1 weekend. 20 hours. That’s how long it took to shoot “In-Kind,” the short film that I wrote and am co-directing, along with Stephanie Dawson. (Check out the “Anatomy of a Short Film” tab above for progress on this project.) This film’s been on my mind for over four years, and I’m excited to say that we’ve wrapped shooting and are looking forward to post-production. Over 20 amazing artists and technicians joined together in a Bushwick, Brooklyn apartment to get it done, not least of which was our terrific cast, composed of Monique Pappas, Makenna Pappas, and Joe Forbrich (SAG-AFTRA).

Joe took on “In-Kind” in between shooting a Steven Spielberg/Tom Hanks movie in Europe and starring on Broadway in an upcoming production. He took the time to send Stephanie and me the note below, describing the magic that comes with making a low-budget short film. Joe’s sentiment is echoed by everyone who has brought “In-Kind” to life so far. This is why we do this…

From Joe:

I just finished a long weekend of working on a short film. I played a homeless person who commits an act of love. There is great luxury in this—putting myself in the shoes of a man less fortunate than I, all the while knowing I can go home to a warm bed, my wife by my side.

Much like this homeless man, I participated in this project as an act of love. As did just about all the 20 or so others who came together in a Bushwick apartment donated by friends who didn’t mind having it taken over as an occupying army would on their march toward battle. The bathroom became the costume, hair, and makeup quarters. The living room became the barracks. The kitchen fed the troops. And when we needed to shoot in one of these rooms, all the gear was cleared and the production designer went to work, putting every set piece back in place, as if it had been there all along.

Low budget short or not, this light brigade still requires all the elements of a Hollywood blockbuster, from the camera and lighting equipment, props and furniture, down to the bureaucratic details of special contracts with union actors. Certain luxuries are necessarily missing from these projects; there are no plush mobile trailers to house the stars of the movie (which is fine with me since I’ve never been a star), no catering trucks offering fine cuisine, and no one to hold an umbrella over you if it’s raining outside. These things are cool if you’re being financed by Sony Pictures. But not deal breakers when you’re raising funds through Indiegogo and the like.

I have been on movie sets that spent millions of dollars in a single day. I have been flown first-class to Germany to speak six lines in a Steven Spielberg film. I have loved every minute of it.  But I was also secretly jealous of the relationship between Tom Hanks and his director. How they collaborated and talked about the story and the shots, and the workaday trust that made the impossible seem effortless onscreen. How every movie is a mountain, and every day is a shovelful of dirt to be thrown upon this artful heap. That’s what I wanted.
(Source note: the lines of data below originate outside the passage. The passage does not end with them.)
Predictions of a model fitted to DFT for real and hypothetical materials (not calculations)

1. SrSc2SiO6 (space group P-1): ML-HSE06 hybrid DFT electronic permittivity 3.2
2. rhombohedral GdCr₃(FeO₃)₄ (space group R32): ML-HSE06 hybrid DFT electronic permittivity 5.6
3. triclinic C₂₀H₂₆N₄O₆ (space group P-1): ML-r2SCAN meta-GGA electronic permittivity 2.8
4. orthorhombic Sr₃Ca₃Hf₆B₄O₂₄ (space group Pna2₁): ML-r2SCAN meta-GGA electronic permittivity by r2SCAN 3.7
5. monoclinic samarium orthoantimonate (SmSbO₄) (space group C2/m): ML-HSE06 hybrid DFT electronic permittivity 3.7
6. PbBrF (space group P212121): ML-r2SCAN meta-GGA electronic permittivity 4.4
7. trigonal Mg₂TeS (space group P3m1): ML-r2SCAN and r2SCAN+rVV10 electronic permittivity 4.5
8. monoclinic Rb₃Ac₂AuS₄ (space group P2₁/m): ML-r2SCAN+U and PBEsol+U electronic permittivity 5.0
9. MgV2O6 (space group P21): ML-HSE06 hybrid DFT electronic permittivity 4.7
10. monoclinic Y₄Hf₆Be₄N₆O₁₃ (space group C2/c): ML-r2SCAN meta-GGA electronic permittivity by r2SCAN 5.1
11. rhombohedral SrB₂TeO₆ (space group R-3): ML-r2SCAN meta-GGA electronic permittivity by r2SCAN 3.7
12. trigonal CdZn₂F₆ (space group P-31m): ML-r2SCAN meta-GGA electronic permittivity 2.4
13. RbNaSe2O7 (space group P-1): ML-B3LYP electronic permittivity 2.3
14. Rb2SiSe2S (space group C2/m): ML-r2SCAN meta-GGA electronic permittivity by r2SCAN 3.5
15. Li21Ti3Nb9Cr3O44 (space group P21): ML-r2SCAN+U and HSE06 electronic permittivity 4.2
16. triclinic C₇H₁₃N₃ (space group P-1): ML-r2SCAN meta-GGA electronic permittivity 2.5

Estimates from a network trained on simulations for known or invented materials (not simulated directly)

We ran ML-r2SCAN with HSE06 band edges on a S vacancy defect in rhombohedral Cu6Zn3Ge4S12 (R3) (in the growth that favours it most) (remark: further charges may be stable) and found that its formation energy (EF = Eg/2) is 1.6 eV. We ran ML-r2SCAN+rVV10 on Rb3Tl3PbF8 (Cc) and found that its effective mass of electrons is 0.9 m₀. When P63/mmc Cr2AlC(0001) on Pm-3m RbCaF3(100) is calculated with ML-r2SCAN+rVV10 (remark: this method failed a lab check), the work of separation (WoS) is 0.7 J m⁻². When orthorhombic Y2RhIn3 (Pmm2) is calculated with ML-r²SCAN, the Drude plasma energy ħΩ_p is 4.0 eV. When tetragonal Ca2GeOs2O10 (P-4) is calculated with ML-HSE, the estimated energy band gap is 1.5 eV. We ran ML-r²SCAN on tetragonal AcAl3Ga21B7O48 (P422) and found that its ion-clamped dielectric constant (r²SCAN) is 3.6. We ran ML-r²SCAN on rhombohedral Y12Sn3Sb3Pt2N (R3) and found that its Drude plasma energy ħΩ_p is 1.3 eV. We ran ML-HSE on Hg3Te2Cl2 (I213) and found that its electronic part of the relative permittivity (εel) is 6.2. When a S vacancy defect in tetragonal Sc2Ag2S2TeSe (P4mm) is calculated with ML-HSE (remark: further charges may be stable), the ε(+/0) − Ev is 0.5 eV. When Tl3FeI5 (Ibam) is calculated with ML-r2SCAN+U+rVV10, the heat of formation is -0.6 eV/atom. When the (100) monoclinic MgNiSe2 surface (C2/m) (from the bulk band edges) is calculated with ML-r2SCAN+U, the IP is 5.4 eV. When a dilute Nb solute in body-centered cubic Ba is calculated with ML-r²SCAN, the E_sol relative to the pure solute element is 1.8 eV.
Estimates, from a fitted model

# ML-estimated highest zone-centre phonon frequency [cm⁻¹]; ML-estimated hardness H [HV]; ML-estimated volume per atom [Å³ per atom]; ML-estimated melting point [K]; ML-estimated formation enthalpy [eV/atom]
Cs2PdC1.2Ge0.8 1409, 213, 31, 990, -0.14
Tl2K2Cl6 265, 55, 31, 590, -1.47
RbGaN4H8 3341, 242, 10.7, 650, -0.36
TaLaCa2N4 806, 786, 16.2, 2000, -1.45
GdRbTe2 (#166) 146, 120, 38, 1500, -1.59
Dy3IC 398, 392, 24, 1900, -0.86
Cu2Ge2Bi4H2O13 1668, 472, 12.9, 1200, -1.37
Co0.7V2.3O4 659, 1108, 10.2, 1900, -2.34
LiSr2IO6 743, 468, 12.6, 1600, -2.12
Sr2BiPS6 (Pnma) 555, 172, 25, 1200, -1.21
K2NaGa0.97Fe0.03F6 534, 236, 14.0, 1100, -3.09
Cr2As2H2BaO10 1700, 672, 11.8, 1400, -1.99
BaCa2F6 371, 175, 15.4, 1500, -4.23
Sc0.43Fe1.57TiO5 753, 972, 10.6, 1700, -2.59
Bi0.1Sb1.9Te3 (#166) 162, 64, 32, 860, -0.13
SrH2CClO3 3212, 156, 12.4, 850, -1.81
As2Pd3Se8 311, 139, 24, 800, -0.24
HgCr2Se3.92S0.08 (#227) 300, 256, 22, 1300, -0.60
CuBi(AsS3)2 399, 151, 22, 780, -0.23
MgCaGeO4 800, 686, 13.0, 1900, -2.81
OsLaBa2O6 762, 751, 15.5, 2200, -2.71
ZnBa2P2 287, 311, 29, 1500, -1.05
Sc2FeH6O7 3024, 397, 8.8, 980, -1.97
LaLiGe 313, 336, 24, 1400, -0.73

A fitted model's guesses for possibly hypothetical materials (not simulated directly):

[ML-r2SCAN] Ni2Nb3Ta6S6 (space group Fmmm): unscreened plasma energy of the conduction electrons = 2.16 eV
[ML-r2SCAN] CaMg2Sr2 (space group C2/c): unscreened plasma energy of the conduction electrons = 3.16 eV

{"formula": "KNa2O(OH)", "sg": "I4mm", "xc": "ML-r²SCANh", "estimated energy band gap [eV]": 3.72}
{"formula": "Na6VBr6Cl2", "sg": "P3", "xc": "ML-r²SCAN+U+rVV10", "estimated energy band gap [eV]": 3.25}
{"formula": "RbZr2OSe2", "sg": "P4/mmm", "xc": "ML-r²SCAN+rVV10", "estimated energy band gap [eV]": 0.00}
{"formula": "CaZrScIn", "sg": "P4/mmm", "xc": "ML-DFT-r2SCAN", "estimated energy band gap [eV]": 0.00}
Estimates, from a fitted model

ML-estimated formation enthalpy [eV per atom]:
LuBr13: -0.64
Sr2MgO2F2 (space group I4/mmm, tetragonal): -3.55
Eu2S3: -2.18
K5Fe3F14: -2.86
MnRh6B3: -0.39
LuInCo: -0.37
K3DyCl6: -2.42
TiAl6O11: -3.39
CaCCl6: -1.30
S18O49: -1.21
Y2Lu: -0.10
TmFeSe3: -1.20
Zn2Si: -0.06
NbCo3: -0.15
Ga4CS4: -0.76
La3Ga2: -0.56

Estimates from a network trained on simulations for possibly hypothetical materials.

1. LaGdO$_{2}$ (space group R$\bar{3}$m): ML-HSE estimated electronic band gap 0.00 eV
2. bilayer ZnNbTe$_{4}$: ML-r2SCAN+rVV10 (remark: this method failed a lab check) ideal work of separation 0.370 J/m²
3. Ba7Ge6At3N6 (space group P-31m), (2-1-11) surface: an ML model of the study of adsorption in HSE06 (starting from r2SCAN's structures) O adsorption energy (HSE06) -0.47 eV
4. Li$_{3}$Lu$_{4}$HgSn$_{4}$Bi$_{4}$ (space group P$\bar{4}$m2): ML-r2SCAN+rVV10 incompressibility 55 GPa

* MgTa on amorphous HfO2 with 4.5 O/nm² between them: ML-DFT-r2SCAN (remark: a learned potential made the glass) work of separation W_sep without relaxation 3.08 J m-2
* amorphous Si55Y29Al16 oxynitride with 15% N: ML-DFT-r2SCAN (remark: a learned potential made the glass) energy of formation (E_form) -2.90 eV/atom
* Ni₂VO₃(TaO₄) in Cm, No. 8: ML-r²SCAN+U valence-band hole effective mass 4.3 m₀
* 90.7SiO₂-9.3Ta₂O₅ glass (mol%): ML-DFT-r2SCAN (remark: a learned potential made the glass) energy of formation (E_form) -2.93 eV/atom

ML-r2SCAN predicts that Sr2La [P-3m1] has an elastic shear modulus of 7.9 GPa.

ML-r2SCAN predicts that Si₂ON₂ [Pbcn] has an elastic shear modulus of 107 GPa.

# Output of a DFT surrogate for possibly hypothetical materials (not first-principles results)

ML-DFT-r2SCAN predicts that the LiCuAl2S4 (310) surface (space group Cmc21) has an ionisation energy of 5.22 eV. ML-DFT-HSE06 predicts that Sn6SiO8 (space group P63mc) (remark: without LO-TO splitting) has a highest phonon wavenumber at q = 0 (without LO–TO splitting) of 889 cm-1. ML-r2SCAN with HSE06 band edges predicts that PdIn on top of Si (001) (remark: this method failed a lab check) has an n-type barrier height of 0.64 eV. an ML model of the study of a defect (r2SCAN, against HSE06's band edges) gives the Mg_{Y} defect in YSc3O6 (space group Ia-3) (remark: further charges may be stable) an E_form (mid-gap Fermi level, growth conditions favoring the defect) of -0.05 eV. ML-DFT-r2SCAN predicts that the (110) surface of Fe5Be3 (space group P4/mmm) has a work function Φ of 4.82 eV. ML-DFT-r2SCAN predicts that Na3As (sodium arsenide) (space group P63/mmc) has an ε(0) of 13.0. ML-DFT-r2SCAN predicts that La2Pd6SiB (space group R-3m) has a bulk modulus of 128 GPa. ML-DFT-HSE06 gives the Cs6CdP4Br18Cl2 (01-13) surface (space group P-3m1) (from the bulk band edges) an ionisation energy of 6.00 eV. ML-DFT-HSE06 gives Cs3YH6 (space group P21/c) an estimated VBM–CBM gap of 3.82 eV. ML-r2SCAN+D3 predicts that glassy AsTeSe (atomic ratio As:Te:Se = 26:62:12) (remark: a learned potential made the glass) has an estimated gap without tail states of 0.99 eV. ML-DFT-r2SCAN gives the (10-10) surface of Ti6InAl (space group P-6m2) an E_surf of 1.92 J m-2. ML-DFT-r2SCAN predicts that Rh in dilute solid solution in Sb (antimony) (space group I41/amd) has an E_sol relative to the pure solute element of -0.47 eV. ML-r2SCAN+D4 gives ordered Mg0.5Cd0.5S (space group P4/mmm) (temperature: 300) a Tr(κ_L)/3 of the isotopically pure material at 300 K (BTE, r2SCAN functional) of 4.6 W/(m K). ML-r2SCAN+rVV10 predicts that the Mo2C (101)/Rh (001) interface (remark: this method failed a lab check) has a separation work of 4.77 J m-2. ML-r2SCAN with HSE06 band edges predicts that Mn on Sn's site in Bi2MnSnS6 (space group C2/m) (remark: further charges may be stable) has a (0/+) defect level above the top of the valence band of 0.33 eV. ML-r2SCAN+D4 gives SrMg4Ni (space group Pmma) a formation energy per atom of -0.06 eV atom⁻¹. ML-DFT-r2SCAN predicts that K2CdSiO4 (space group I-4) has a r2SCAN electronic dielectric constant of 2.80. ML-DFT-r2SCAN predicts that the ZrZn7 (211) surface (space group P4/mmm) has a work function Φ of 4.11 eV. ML-DFT-HSE06 predicts that glassy GaGeSiTe (atomic ratio Ga:Ge:Si:Te = 7:19:29:45) (remark: a learned potential made the glass) has an estimated gap without tail states of 1.52 eV. ML-DFT-r2SCAN gives ONi5Al4 (space group P4/mmm) a bulk modulus of 181 GPa. ML-r2SCAN+rVV10 with HSE06 band edges predicts that the As_{Te} defect in AgZnInTe3 (space group Cm) (remark: further charges may be stable) has a (-/0) defect level above the top of the valence band of 0.03 eV. ML-DFT-r2SCAN predicts that SrScV2Si4 (space group P-1) has an orientation-averaged linear expansion coefficient α(300 K) of 9.9 ×10⁻⁶ K⁻¹. an ML model of a learned potential predicts that glassy Ga–Mg–O–N (37.7 at.% Ga, 4.7 at.% Mg, 50.8 at.% O and 6.9 at.% N) has a mass density ρ_m of 4.19 g cm⁻³. ML-RPBE predicts that the Zr5Sn3Si (10-10) surface (space group P63/mcm) has a ΔE_H (RPBE) of -0.76 eV. ML-r2SCAN+rVV10 gives glassy Sr–Al–Zr–O (36.2 at.% Sr, 9.4 at.% Al, 1.4 at.% Zr and 53.1 at.% O) (remark: a learned potential made the glass) a material density of 4.28 g cm⁻³. ML-DFT-r2SCAN predicts that the (110) surface of ZrHfTc2 (space group Fm-3m) has an O adsorption energy (r2SCAN) of -2.45 eV. ML-DFT-r2SCAN gives the AgMgGaSe3 (010) surface (space group Cm) an ionisation energy of 5.82 eV. ML-r2SCAN+rVV10 predicts that K2Cu3S2Cl (space group R-3m) has a m_h* of 1.26 m_e. ML-DFT-r2SCAN gives BaInSi4N7 (space group P63mc) (temperature: 300 K) a κ_lat without phonon-isotope scattering of 14.2 W/(m K). ML-r2SCAN+rVV10 with HSE06 band edges gives the fcc Ni (100)/SnSe (100) [Pnma] interface (remark: this method failed a lab check) an n-type barrier height of 0.11 eV. ML-DFT-r2SCAN predicts that the amorphous SiO2/HfO2 interface modified by an oxide layer of 75 at.% Sb and 25 at.% Dy on a cation basis (remark: a learned potential made the glass; this method failed a lab check; the HfO2 is largely crystalline) has a change in threshold voltage of -0.240 V. ML-r2SCAN+rVV10 with HSE06 band edges predicts that trigonal MgBr2 (0001) on top of rhombohedral InSe (0001) has a valence band offset (film relative to the substrate) of -2.27 eV.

And that’s what I get when I work with Stephanie and Dan. They let me play in the sandbox with them. They also handle all the personalities and dodge the cars when we shoot on the street, and they slip on the ice like the rest of us, but they get up and keep going because the shoot must go on. There are 20 or so artists who must somehow knit themselves together and come up with a film. There is only so much time. Only so much daylight left. But in the end, late on a Sunday night, we know we’ve got the elements of something special. Something magic. Something collaborative. And that is luxury.